How to complete this task: Produce word for word the lines of the data below running from the one that has "[PW91] Pb2HfRuO6 in" to the one that has "[AM05] orthorhombic LaScO3: computed", inclusive, and no others.

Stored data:
****************
Simulation summary

[DFT-LDA] BaSrCoNiO5 in #47, P = 8 GPa: computed VBM–CBM gap = 0.00 eV
[GW (G0W0@PBE)] HfSiO4 in Cmmm: computed VBM–CBM gap = 3.76 eV; vs experiment: HfSiO4 (amorphous): band gap = 6.0 eV
[HSE06@PBE] Hf2SiN4 in #122, using the Ge2SiN4 cell parameters: computed VBM–CBM gap = 2.46 eV
[DFT (PBE)] RuSi in #194, starting from the wurtzite structure: computed VBM–CBM gap = 0.00 eV; vs experiment: RuSi (P213): band gap = 0.31 eV (activated resistivity)
[HSE06@PBE] PbZrO3 in #63, uniaxial strain ε = +2.4% along [100]: computed VBM–CBM gap = 3.21 eV
[DFT (PBE)] Ni2Al in #164, biaxially strained by +2% in the (11-20) plane: computed VBM–CBM gap = 0.00 eV
[TPSS] Sn2AlTaO6 in #123: computed VBM–CBM gap = 1.13 eV
[DFT (PBE)] TaNbRu2 in P4/mmm, +3% biaxial strain in the (100) plane, other dimensions held: computed VBM–CBM gap = 0.00 eV
[DFT (PBE)] TaHfWC3 in Imm2: computed VBM–CBM gap = 0.00 eV
[WC] wurtzite AlAs in P63mc, +3.6% biaxial strain in the (10-10) plane, other dimensions held: computed VBM–CBM gap = 1.14 eV; vs experiment: unstrained AlAs (zincblende, F-43m): band gap = 2.15 eV (300 K, indirect, excitonic gap, photoluminescence)
[GW (G0W0@PBE)] FeSi-type OsSi in P213: computed VBM–CBM gap = 0.85 eV; vs experiment: band gap = 0.34 eV (direct)
[DFT-LDA] NaYF4 in #166: computed VBM–CBM gap = 6.77 eV
[HSEsol] PbZnSSe in P-6m2: computed VBM–CBM gap = 0.00 eV
[HSEsol] ordered Al0.625In0.125Ga0.25Sb0.25As0.75 in #6, +2% [010] uniaxial strain, lateral dimensions fixed: computed VBM–CBM gap = 1.32 eV
[HSE03] Ba3Cd2As4 in #12, biaxially strained by +1% in the (100) plane (remark: doubtful: the step to a band edge, which was taken from another method's bands, may not hold here): computed VBM–CBM gap = 0.00 eV
[WC] ordered Sc0.5Al0.5N in #156: computed VBM–CBM gap = 3.22 eV
[r2SCAN meta-GGA] Si2CO6 in #5, +2.4% [010] uniaxial strain, lateral dimensions fixed: computed VBM–CBM gap = 6.92 eV
[DFT (PBEsol)] ordered Hf0.25Zr0.5Ti0.25S2 in #160: computed VBM–CBM gap = 0.00 eV
[HSE06@PBE] ordered W0.25Mo0.75O3 in #6, +1.5% [100] uniaxial strain, lateral dimensions fixed: computed VBM–CBM gap = 3.30 eV
[DFT-LDA] ordered InSbSe0.5STe1.5, 2D form: computed VBM–CBM gap = 0.00 eV
[PW91] Pb2HfRuO6 in #225: computed VBM–CBM gap = 0.00 eV
[HSE06@PBE] InGa5As6 in #25, shear strain of +6.75% between the [001] and [100] directions (remark: doubtful: the step to a band edge, which was taken from another method's bands, may not hold here): computed VBM–CBM gap = 0.18 eV
[HSE06@PBE] β-Si3N4 in #176, P = 5 GPa: computed VBM–CBM gap = 5.85 eV; vs experiment: Si3N4 (amorphous) at ambient pressure: band gap = 5.0 eV (298 K)
[DFT (PBEsol)] ZrMoC2 in #123, biaxially strained by +1.5% in the (001) plane: computed VBM–CBM gap = 0.00 eV
[AM05] orthorhombic LaScO3: computed VBM–CBM gap = 4.03 eV; vs experiment: band gap = 6.0 eV (onset of optical conductivity)
[LDA (VWN)] L12 MnNi3 in Pm-3m: computed VBM–CBM gap = 0.00 eV; vs experiment: band gap = 0 eV (ordered fcc, metallic, no gap)
[DFT (PBE)] La2Ni2In in #127, shear strain of +3.38% between the [100] and [001] directions: computed VBM–CBM gap = 0.00 eV; vs experiment: unstrained La2Ni2In (tetragonal Mo2FeB2 type, P4/mbm): band gap = 0 eV (metallic, no gap)
[PBEsol+D3(BJ)] ordered In0.75Ga0.25Se0.5S0.5 in #156: computed VBM–CBM gap = 0.48 eV
[PBEsol0] CaIn2Si2O8 in #165: computed VBM–CBM gap = 5.12 eV
[DFT (PBE)] Fe3GaO6 in R3 (remark: doubtful): computed VBM–CBM gap = 0.54 eV
[DFT-LDA] Al3P2As in P3m1: computed VBM–CBM gap = 1.21 eV
[DFT (PBEsol)] ordered Mg0.5Zn0.5CuO2 in #47: computed VBM–CBM gap = 0.00 eV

Calculated properties

Q: What does MACE-MPA-0 (machine-learned potential) give for PbNiPt2O6 [Cmmm]?
A: The atomic volume is 12.5 A^3/atom.

Task: estimate the MACE-MPA-0 (machine-learned potential) result for InTi7N2 [Fm-3m].
Answer: atomic volume 14.6 A^3/atom

Task: estimate the r²SCAN result for Bi4Mg4CaBa [Cmme].
Answer: atomic volume 31.2 A^3/atom

Q: What does MACE-MPA-0 (machine-learned potential) give for Zr2MnCu [P4/mmm] (P4/mmm order with 67% unlike pairs)?
A: The atomic volume is 17.0 A^3/atom.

DFT results

Task: estimate the r2SCAN+rVV10 result for rhombohedral Sb8Te9 in R-3m.
Answer: magnetization M 0.00 μB per atom

Q: What does derived from HSE06, and from the study of doping limits (r2SCAN+rVV10, against HSE06's band edges) give for rhombohedral Sr14Sn3As12 in R3?
A: The energy span from the hole-doping limit to the electron-doping limit is 1.37 eV.

Q: What does r2SCAN give for V2Sb in I4/mmm?
A: The incompressibility is 89 GPa.

Q: What does r2SCAN+rVV10 give for Ir2SbO6 in C2/m?
A: The mass density is 10.29 g cm⁻³, the energy above the convex hull of competing phases is 166 meV per atom and the E_coh per atom is 4.91 eV per atom.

Calculated properties

Formula; Space group; System; Functional; Remark; Result
AgCuIn₂SeSTe₂; P1, no. 1; -; MACE-MPA-0 (machine-learned potential); -; volume 29.1 Å³/atom
half-Heusler TiPtGe; F-43m; -; DFT (r2SCAN); without LO-TO splitting; maximum zone-center phonon frequency (no LO-TO splitting) 248 cm^-1
TiCr₅; C2/m, no. 12; (010) in-plane biaxial strain of -2.4%, no out-of-plane cell relaxation; DFT (r2SCAN); -; "⟨d_NN⟩ 2.424 Å; shortest center-to-vertex distance in the Ti coordination polyhedron 2.432 Å; maximum first-shell Ti–neighbour separation r_max 2.818 Å"
CeScSi; I4/mmm; -2% biaxial strain in the (001) plane; hybrid DFT (HSE06); doubtful; "E_strain 10.46 meV atom⁻¹; mean in-plane stress (negative in compression) -3.421 GPa"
Crystal, Symmetry, Functional, Remark, Result
In₄La₃Ge(101) surface, "I4/mcm, No. 140", r2SCAN, "on (101), with the saddle 0.11 eV below the gas", ΔE‡_diss from NH₃(g) (r²SCAN) 0.00 eV
TlPd₅P, "P4/mmm, No. 123", r2SCAN, -, ΔHf -0.45 eV atom⁻¹
In₂Mg₃Se₆, "R3̄m, No. 166", r2SCANh, -, magnetization M 0.00 μ_B/atom
LaMnC, P4/nmm, r2SCAN+rVV10, the magnetic order is undecided, maximum local magnetic moment 1.78 μB; net magnetization 0.39 T; absolute spin polarisation at the Fermi level 28 %; E(lowest non-FM order) − E(FM) 3 meV per magnetic atom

First-principles data

Task: estimate the PBEsol+U+V (U and V by linear response) result for SrFe2O9P2 [Pnma] (element: Fe).
Answer: largest moment of an atom by PBEsol+U+V 3.96 μB

Task: estimate the PBEsol+U+V (U and V by linear response) result for V9Sc7O24 [P1] (element: V).
Answer: largest moment of an atom by PBEsol+U+V 1.58 μB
****************
Solution:
[PW91] Pb2HfRuO6 in #225: computed VBM–CBM gap = 0.00 eV
[HSE06@PBE] InGa5As6 in #25, shear strain of +6.75% between the [001] and [100] directions (remark: doubtful: the step to a band edge, which was taken from another method's bands, may not hold here): computed VBM–CBM gap = 0.18 eV
[HSE06@PBE] β-Si3N4 in #176, P = 5 GPa: computed VBM–CBM gap = 5.85 eV; vs experiment: Si3N4 (amorphous) at ambient pressure: band gap = 5.0 eV (298 K)
[DFT (PBEsol)] ZrMoC2 in #123, biaxially strained by +1.5% in the (001) plane: computed VBM–CBM gap = 0.00 eV
[AM05] orthorhombic LaScO3: computed VBM–CBM gap = 4.03 eV; vs experiment: band gap = 6.0 eV (onset of optical conductivity)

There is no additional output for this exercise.